> _REQUIRED TASKS_
(1) Where does the book list say the previous lists in its series are available?
(2) Name every author in the book list whose last name begins with C, along with the title given for each.

> _SELECTED EXTRACT_
--- --- ---

A List of the Last Books You May Be Able to Encourage Your Curious and Inquisitive Children To Read
(Middle School age–grades 6-8, ages 12-15)
After this, it’s almost impossible to influence their reading choices.

This is the last of a series of recommended books for especially curious and inquisitive children (the previous ones are available at The Estella Society)

I have chosen these books because they’re the ones my own children (one male, one female) liked and responded to best, the books that I credit for helping make them into the interesting young adults they are now. Although this list does contain realistic fiction, it’s heavy on fantasy; I think middle-schoolers need a lot of fantasy to help them get through these difficult years.

Like all lists, this one is necessarily incomplete. Feel free to add your own must-read titles in the comments.

The list is presented alphabetically, by the title of the first book in a series.

Lloyd Alexander, The Book of Three
First in the Prydain series.

Laurie Halse Anderson, Wintergirls
Anderson excels at characterization; this one casts light on anorexia. You might also consider her novel Speak, a he said/she said situation with a twist, which is that she can’t say.

M.T. Anderson, Feed
What happens when the internet is wired directly into our brains?

Holly Black, Tithe: A Modern Faerie Tale
Teens are caught in a fight between the Seelie and Unseelie Court.

Orson Scott Card, Ender’s Game
Despite the fact that I hate Card’s financial support of homophobic political action groups, I cannot deny that his story of how a young boy saves the whole world and thereby loses part of his soul is a masterpiece of our time. Highly recommended and available in libraries.

Michael Chabon, Summerland
Young teens find themselves in a world full of Native American and Norse Mythology, Sasquatch, and baseball.

Eoin Colfer, Artemis Fowl
Artemis is a young and extremely clever criminal with a heart of gold.

Susan Cooper, Over Sea, Under Stone
First in The Dark Is Rising Series.

Sharon Creech, Walk Two Moons
13-year-old Sal goes on a road trip with her grandparents to find out the truth about her mother.

Cory Doctorow, Little Brother
After a domestic terrorist attack, innocent American teens defend themselves against Homeland Security.

Elizabeth Janet Gray, Adam of the Road
A 13th-century minstrel travels with a knight.

John Green, An Abundance of Katherines
Colin tries to find an equation to explain/predict love.

--- --- ---

> _DATA UNDER STUDY_
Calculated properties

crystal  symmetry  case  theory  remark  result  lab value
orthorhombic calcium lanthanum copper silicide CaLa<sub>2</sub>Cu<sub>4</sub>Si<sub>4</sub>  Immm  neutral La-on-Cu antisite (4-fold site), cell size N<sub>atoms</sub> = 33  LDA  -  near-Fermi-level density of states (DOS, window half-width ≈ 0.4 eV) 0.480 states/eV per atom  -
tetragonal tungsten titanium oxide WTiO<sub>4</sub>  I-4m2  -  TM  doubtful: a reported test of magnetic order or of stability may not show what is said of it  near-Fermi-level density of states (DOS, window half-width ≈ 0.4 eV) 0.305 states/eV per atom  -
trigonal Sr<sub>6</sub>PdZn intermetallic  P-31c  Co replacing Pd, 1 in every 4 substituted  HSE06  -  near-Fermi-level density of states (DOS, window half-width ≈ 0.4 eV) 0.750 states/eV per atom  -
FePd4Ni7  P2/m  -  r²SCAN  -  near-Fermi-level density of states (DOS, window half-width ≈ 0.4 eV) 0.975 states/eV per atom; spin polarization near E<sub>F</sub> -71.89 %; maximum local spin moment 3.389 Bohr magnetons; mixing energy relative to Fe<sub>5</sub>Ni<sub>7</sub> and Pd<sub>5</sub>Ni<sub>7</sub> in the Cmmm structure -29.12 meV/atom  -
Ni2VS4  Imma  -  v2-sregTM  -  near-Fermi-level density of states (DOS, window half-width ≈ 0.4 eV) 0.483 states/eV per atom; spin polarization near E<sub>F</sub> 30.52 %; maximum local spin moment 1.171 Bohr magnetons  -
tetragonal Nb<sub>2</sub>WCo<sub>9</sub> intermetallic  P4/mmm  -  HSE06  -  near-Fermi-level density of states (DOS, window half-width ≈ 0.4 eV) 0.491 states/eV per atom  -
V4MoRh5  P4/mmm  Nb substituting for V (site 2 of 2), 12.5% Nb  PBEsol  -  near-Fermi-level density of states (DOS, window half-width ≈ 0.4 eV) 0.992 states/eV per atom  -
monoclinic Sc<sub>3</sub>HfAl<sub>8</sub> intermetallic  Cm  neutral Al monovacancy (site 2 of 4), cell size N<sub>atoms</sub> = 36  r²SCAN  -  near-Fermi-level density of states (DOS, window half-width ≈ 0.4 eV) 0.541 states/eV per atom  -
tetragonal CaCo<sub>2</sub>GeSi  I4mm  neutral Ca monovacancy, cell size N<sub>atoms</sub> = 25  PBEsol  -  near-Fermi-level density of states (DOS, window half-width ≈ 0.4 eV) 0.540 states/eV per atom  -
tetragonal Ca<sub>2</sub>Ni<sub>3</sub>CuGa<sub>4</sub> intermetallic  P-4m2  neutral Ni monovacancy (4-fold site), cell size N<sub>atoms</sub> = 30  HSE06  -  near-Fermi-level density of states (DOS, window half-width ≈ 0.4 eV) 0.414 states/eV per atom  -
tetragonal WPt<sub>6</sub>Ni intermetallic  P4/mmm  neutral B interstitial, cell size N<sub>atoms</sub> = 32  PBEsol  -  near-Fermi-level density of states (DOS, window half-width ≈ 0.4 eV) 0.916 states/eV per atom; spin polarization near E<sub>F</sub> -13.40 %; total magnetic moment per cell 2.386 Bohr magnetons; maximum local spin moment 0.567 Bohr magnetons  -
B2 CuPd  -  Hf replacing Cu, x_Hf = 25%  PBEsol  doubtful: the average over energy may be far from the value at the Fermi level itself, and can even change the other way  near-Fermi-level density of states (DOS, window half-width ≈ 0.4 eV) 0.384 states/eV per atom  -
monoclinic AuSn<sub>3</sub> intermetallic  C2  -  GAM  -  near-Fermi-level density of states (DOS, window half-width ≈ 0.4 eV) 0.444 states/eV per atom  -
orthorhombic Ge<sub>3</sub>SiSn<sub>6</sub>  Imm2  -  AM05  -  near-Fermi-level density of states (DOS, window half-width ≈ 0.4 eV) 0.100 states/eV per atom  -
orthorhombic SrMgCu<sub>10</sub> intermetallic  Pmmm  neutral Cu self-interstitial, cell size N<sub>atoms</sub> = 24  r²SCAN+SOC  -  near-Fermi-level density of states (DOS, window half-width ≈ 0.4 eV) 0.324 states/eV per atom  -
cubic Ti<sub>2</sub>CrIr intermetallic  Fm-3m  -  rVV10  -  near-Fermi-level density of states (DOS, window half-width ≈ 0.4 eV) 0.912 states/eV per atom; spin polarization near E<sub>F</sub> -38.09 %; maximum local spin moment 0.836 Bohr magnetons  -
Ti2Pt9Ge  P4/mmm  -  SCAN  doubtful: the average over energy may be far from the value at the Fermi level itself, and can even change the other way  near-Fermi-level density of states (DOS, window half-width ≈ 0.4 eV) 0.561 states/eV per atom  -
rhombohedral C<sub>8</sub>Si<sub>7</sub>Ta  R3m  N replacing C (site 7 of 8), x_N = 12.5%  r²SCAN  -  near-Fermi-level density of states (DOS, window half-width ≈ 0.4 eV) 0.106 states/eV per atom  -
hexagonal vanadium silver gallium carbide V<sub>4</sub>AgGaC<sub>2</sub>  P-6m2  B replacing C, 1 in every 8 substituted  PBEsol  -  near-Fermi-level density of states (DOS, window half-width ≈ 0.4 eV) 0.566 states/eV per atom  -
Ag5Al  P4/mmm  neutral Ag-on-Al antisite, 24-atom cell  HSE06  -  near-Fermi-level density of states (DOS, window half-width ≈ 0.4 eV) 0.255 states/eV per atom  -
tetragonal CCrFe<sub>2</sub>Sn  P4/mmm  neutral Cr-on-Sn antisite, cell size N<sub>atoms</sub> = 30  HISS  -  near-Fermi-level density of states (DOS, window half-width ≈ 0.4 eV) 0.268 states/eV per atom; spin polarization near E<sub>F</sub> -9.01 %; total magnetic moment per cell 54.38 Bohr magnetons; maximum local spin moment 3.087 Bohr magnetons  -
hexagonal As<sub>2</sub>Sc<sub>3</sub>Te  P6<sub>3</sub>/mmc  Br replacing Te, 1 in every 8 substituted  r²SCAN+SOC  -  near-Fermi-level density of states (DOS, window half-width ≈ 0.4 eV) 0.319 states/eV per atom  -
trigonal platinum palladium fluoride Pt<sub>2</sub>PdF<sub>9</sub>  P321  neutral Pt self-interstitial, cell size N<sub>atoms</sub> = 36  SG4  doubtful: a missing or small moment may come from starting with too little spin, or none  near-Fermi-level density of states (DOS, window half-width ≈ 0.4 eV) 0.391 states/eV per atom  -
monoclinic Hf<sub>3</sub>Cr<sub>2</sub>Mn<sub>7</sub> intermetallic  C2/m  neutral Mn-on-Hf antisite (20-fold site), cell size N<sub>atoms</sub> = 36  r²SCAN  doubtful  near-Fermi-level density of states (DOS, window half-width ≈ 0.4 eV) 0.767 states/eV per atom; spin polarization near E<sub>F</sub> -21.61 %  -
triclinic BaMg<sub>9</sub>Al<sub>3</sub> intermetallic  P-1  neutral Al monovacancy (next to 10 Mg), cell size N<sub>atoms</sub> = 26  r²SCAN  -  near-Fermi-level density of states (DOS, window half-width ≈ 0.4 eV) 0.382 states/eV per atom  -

--- --- ---

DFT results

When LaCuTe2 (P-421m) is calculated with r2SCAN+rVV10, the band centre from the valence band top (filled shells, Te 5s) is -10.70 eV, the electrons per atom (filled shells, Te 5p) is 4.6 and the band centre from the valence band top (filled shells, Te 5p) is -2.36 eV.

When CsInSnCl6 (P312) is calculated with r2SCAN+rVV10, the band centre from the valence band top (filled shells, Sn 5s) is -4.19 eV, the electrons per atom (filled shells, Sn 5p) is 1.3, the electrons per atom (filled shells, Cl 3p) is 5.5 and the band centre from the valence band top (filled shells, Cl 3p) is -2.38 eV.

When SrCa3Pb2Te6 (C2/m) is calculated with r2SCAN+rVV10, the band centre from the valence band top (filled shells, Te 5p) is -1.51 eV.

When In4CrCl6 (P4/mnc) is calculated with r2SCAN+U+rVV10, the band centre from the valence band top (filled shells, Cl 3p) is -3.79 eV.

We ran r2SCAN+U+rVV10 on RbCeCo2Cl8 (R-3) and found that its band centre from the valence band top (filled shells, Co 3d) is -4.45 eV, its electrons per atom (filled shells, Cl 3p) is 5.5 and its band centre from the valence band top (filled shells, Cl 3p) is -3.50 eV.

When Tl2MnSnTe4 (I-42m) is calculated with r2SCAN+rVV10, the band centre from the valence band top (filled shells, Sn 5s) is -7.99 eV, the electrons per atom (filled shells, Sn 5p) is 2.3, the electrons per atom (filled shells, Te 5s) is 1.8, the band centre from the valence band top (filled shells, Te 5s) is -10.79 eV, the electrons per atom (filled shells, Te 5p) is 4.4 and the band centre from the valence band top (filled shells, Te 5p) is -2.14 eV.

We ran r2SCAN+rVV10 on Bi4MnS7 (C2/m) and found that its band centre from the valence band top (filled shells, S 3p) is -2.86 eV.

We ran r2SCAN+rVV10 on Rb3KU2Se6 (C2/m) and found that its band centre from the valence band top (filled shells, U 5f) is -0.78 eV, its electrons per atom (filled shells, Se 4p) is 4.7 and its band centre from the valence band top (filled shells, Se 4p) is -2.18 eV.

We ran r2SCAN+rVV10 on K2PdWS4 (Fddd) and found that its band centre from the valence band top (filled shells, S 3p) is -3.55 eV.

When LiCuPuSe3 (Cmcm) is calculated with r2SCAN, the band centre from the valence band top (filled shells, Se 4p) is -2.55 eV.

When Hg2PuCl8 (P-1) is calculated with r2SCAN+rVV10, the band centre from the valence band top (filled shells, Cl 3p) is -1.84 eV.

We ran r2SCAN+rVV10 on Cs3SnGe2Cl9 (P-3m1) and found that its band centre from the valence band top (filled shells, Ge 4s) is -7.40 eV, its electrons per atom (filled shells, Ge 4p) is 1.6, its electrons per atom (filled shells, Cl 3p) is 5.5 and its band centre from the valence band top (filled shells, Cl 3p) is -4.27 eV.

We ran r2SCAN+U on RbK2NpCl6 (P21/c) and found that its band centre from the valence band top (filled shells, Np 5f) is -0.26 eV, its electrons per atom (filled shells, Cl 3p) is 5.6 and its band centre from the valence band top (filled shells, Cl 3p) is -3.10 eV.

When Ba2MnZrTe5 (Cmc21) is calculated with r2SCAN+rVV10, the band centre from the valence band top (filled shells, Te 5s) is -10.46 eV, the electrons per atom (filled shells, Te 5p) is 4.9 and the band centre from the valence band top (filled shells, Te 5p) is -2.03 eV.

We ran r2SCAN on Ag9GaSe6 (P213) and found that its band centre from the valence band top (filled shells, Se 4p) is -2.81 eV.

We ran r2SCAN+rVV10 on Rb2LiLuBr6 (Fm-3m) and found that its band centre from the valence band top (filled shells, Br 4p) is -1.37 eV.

--- --- ---

> _SOLUTIONS BELOW_
(1) At The Estella Society.

(2)
Orson Scott Card, Ender’s Game
Michael Chabon, Summerland
Eoin Colfer, Artemis Fowl
Susan Cooper, Over Sea, Under Stone
Sharon Creech, Walk Two Moons